Your instructions — Say whether each statement below agrees with the passage on sound studies and music education, answering yes or no and quoting the words of the passage that decide it: (a) Schafer was a Canadian composer who first theorized the soundscape; (b) the aim of "sound education" is to privilege listening and sound-making over other ways of sensing; (c) Schafer treats listening as a skill to be developed and refined.

Music education has only recently begun engaging with sound studies (Abramo 2014; Chapman Hill 2018; Thibeault 2017), though the field has become an increasingly important and transformative influence on music-related disciplines like musicology and ethnomusicology. This is somewhat ironic, given that a key pioneer of sound studies in the 1970s was R. Murray Schafer, a Canadian composer who taught extensively about music education and first theorized the soundscape. While innovative and groundbreaking, Schafer’s music education, in my experience, instrumentalized sound as a pathway into music, thereby reinforcing a dualistic thinking that privileges music over sound and noise (Schafer 1988; Chapman Hill 2018). Others have construed sound, listening, and hearing in opposition to image, seeing, and watching (Abramo 2014), perpetuating what Jonathan Sterne (2012) calls the “audiovisual litany.”

Sound studies differs from music studies by taking all sounding phenomena — including music, recording technologies, and music itself — as its domain (Eidsheim 2015; Erlmann 2004; Pilzer 2012). Musicologists’ and music educators’ reluctance to engage with sounds that do not qualify as music — a problematic definition, as we have seen — has revealed a significant void in scholarly inquiry, eagerly filled by sound studies. Many music scholars, particularly ethnomusicologists, have begun taking sound studies seriously, sometimes even abandoning the category of “music” for the broader field of “sound” (Wong 2014). I believe music education could benefit from adopting this more expansive view of sound and de-centering music.

My aim with “sound education” is not to instrumentalize sound as a means to reach the “serious” business of music,
nor to privilege listening and sound-making over other ways of sensing and acting in the world. Rather, the goal is to question the hegemony of music over sound and noise — and perhaps more importantly — to question the distinction itself: What makes music not-just-sound, and what makes sound not-quite-music? I consider that exercises in books like Schafer’s HearSing (2005) and Sound Education (1992), as well as Douglas Friesen’s noisetown (2017), straddle the line between music and noise, challenge the hierarchy dividing them, and choose to dwell in the in-between space. These exercises are exploratory and collaborative, deliberately blurring the boundaries between teacher and student roles, and encouraging creative questioning of categories and limits.

Listening

Rather than emphasizing appreciation, Schafer stresses listening throughout his work. His exercises and writings reveal an understanding of listening as a skill to be developed and refined, fundamental — in his view — to developing a musical imagination (Schafer 1986; 1992). He continually blurs the line between musical and non-musical listening by exploring space, movement, materiality, and the soundscape. In contrast, definitions of listening within traditional music education are, for obvious reasons, always understood in relation to music. Whether framed as a skill set enabling “aesthetic experiences” (Reimer 1989) or as a constructed, context-specific cognitive “process” (Elliott 1995), listening is always conceived as a musical practice. What these approaches lack — including Schafer’s — is a more historical and nuanced definition of listening as a particular discourse within specific “auditory cultures” (Erlmann 2010; Ochoa Gautier 2014; Rinsema 2018). Listening, from a cultural production perspective, demands critical awareness of auditory cultures and openness to diverse modes of acoustic attending.

Data shown —
"kinetic_energy": "B 78%, O 22%", "motion": "bends BO₃ groups"}, {"frequency_cm-1": 907, "symmetry": "A1 (∥ c)", "relative_intensity": 0, "raman_active": true, "kinetic_energy": "O 100%", "motion": "stretches B–O symmetrically"}, {"frequency_cm-1": 909, "symmetry": "B1", "relative_intensity": null, "raman_active": false, "kinetic_energy": "O 99%", "motion": "stretches B–O symmetrically"}, {"frequency_cm-1": 929, "symmetry": "B1", "relative_intensity": null, "raman_active": false, "kinetic_energy": "O 100%", "motion": "stretches B–O symmetrically"}, {"frequency_cm-1": 932, "symmetry": "A1 (∥ c)", "relative_intensity": 0, "raman_active": true, "kinetic_energy": "O 99%", "motion": "stretches B–O symmetrically"}, {"frequency_cm-1": 933, "symmetry": "E2", "relative_intensity": null, "raman_active": true, "kinetic_energy": "O 99%", "motion": "stretches B–O symmetrically"}, {"frequency_cm-1": 935, "symmetry": "E1 (⊥ c)", "relative_intensity": 0, "raman_active": true, "kinetic_energy": "O 99%", "motion": "stretches B–O symmetrically"}, {"frequency_cm-1": 940, "symmetry": "A1 (∥ c)", "relative_intensity": 0, "raman_active": true, "kinetic_energy": "O 100%", "motion": "stretches B–O symmetrically"}, {"frequency_cm-1": 948, "symmetry": "B1", "relative_intensity": null, "raman_active": false, "kinetic_energy": "O 100%", "motion": "stretches B–O symmetrically"}, {"frequency_cm-1": 1196, "symmetry": "E2", "relative_intensity": null, "raman_active": true, "kinetic_energy": "B 76%, O 24%", "motion": "stretches B–O antisymmetrically"}, {"frequency_cm-1": 1201, "symmetry": "E1 (⊥ c)", "relative_intensity": 100, "raman_active": true, "kinetic_energy": "B 76%, O 24%", "motion": "stretches B–O antisymmetrically"}, {"frequency_cm-1": 1220, "symmetry": "A2", "relative_intensity": null, "raman_active": false, "kinetic_energy": "B 75%, O 25%", "motion": "stretches B–O antisymmetrically"}, {"frequency_cm-1": 1233, "symmetry": "B2", "relative_intensity": null, "raman_active": false, "kinetic_energy": "B 75%, O 25%", "motion": "stretches B–O antisymmetrically"}, {"frequency_cm-1": 1234, "symmetry": "E1 (⊥ c)", "relative_intensity": 37, "raman_active": true, "kinetic_energy": "B 75%, O 25%", "motion": "stretches B–O antisymmetrically"}, {"frequency_cm-1": 1265, "symmetry": "E2", "relative_intensity": null, "raman_active": true, "kinetic_energy": "B 73%, O 27%", "motion": "stretches B–O antisymmetrically"}, {"frequency_cm-1": 1292, "symmetry": "E2", "relative_intensity": null, "raman_active": true, "kinetic_energy": "B 73%, O 27%", "motion": "stretches B–O antisymmetrically"}, {"frequency_cm-1": 1300, "symmetry": "E1 (⊥ c)", "relative_intensity": 7, "raman_active": true, "kinetic_energy": "B 74%, O 26%", "motion": "stretches B–O antisymmetrically"}, {"frequency_cm-1": 1305, "symmetry": "A1 (∥ c)", "relative_intensity": 91, "raman_active": true, "kinetic_energy": "B 74%, O 25%", "motion": "stretches B–O antisymmetrically"}, {"frequency_cm-1": 1315, "symmetry": "E1 (⊥ c)", "relative_intensity": 85, "raman_active": true, "kinetic_energy": "B 73%, O 27%", "motion": "stretches B–O antisymmetrically"}, {"frequency_cm-1": 1317, "symmetry": "E2", "relative_intensity": null, "raman_active": true, "kinetic_energy": "B 73%, O 27%", "motion": "stretches B–O antisymmetrically"}, {"frequency_cm-1": 1341, "symmetry": "B1", "relative_intensity": null, "raman_active": false, "kinetic_energy": "B 73%, O 27%", "motion": "stretches B–O antisymmetrically"}]}, "structure": {"cell": {"a": 10.52, "c": 6.393}, "sites": [["Ca", "6c", 0.473, 0.527, 0], ["La", "6c", 0.1563, 0.8437, 0.3202], ["B", "2a", 0, 0, 0.4852], ["B", "2b", "1/3", "2/3", 0.3355], ["B", "6c", 0.1989, 0.8011, 0.7863], ["O", "6c", 0.0754, 0.9246, 0.9786], ["O", "6c", 0.2265, 0.7735, 0.9839], ["O", "6c", 0.4096, 0.5904, 0.3351], ["O", "12d", 0.0724, 0.3738, 0.685]], "relaxed_in": "r²SCAN", "starting_structure": "a measured one from the Crystallography Open Database"}, "ground_state": {"method": "r²SCAN", "program": "dft", "energy_above_hull_meV_per_atom": 0, "magnetic_order": "none"}, "notes_on_the_results": {"notes": ["The second strongest line, at 1305 cm⁻¹, is 91% as strong as the strongest, so a small error could make them change places.", "The Born charges, as means over directions and each element's atoms, are 2.49 for Ca, 4.05 for La, 2.09 for B and −2.00 for O. A line's dipole needn't follow from the mean Born charges, since their principal values run from 0.45 to 2.92 for B and from −2.73 to −1.22 for O."]}, "run_times": {"this_property": ["r²SCAN DFPT Γ-point phonons, permittivity and Born charges with their ground state (52 atoms, 36 k-points, further k-points of its own for the field's response): 6.3 min on 16 vCPUs (AMD EPYC)."]}}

Answer for the task —
(a) Yes: "R. Murray Schafer, a Canadian composer who taught extensively about music education and first theorized the soundscape."
(b) No: "nor to privilege listening and sound-making over other ways of sensing and acting in the world."
(c) Yes: "an understanding of listening as a skill to be developed and refined."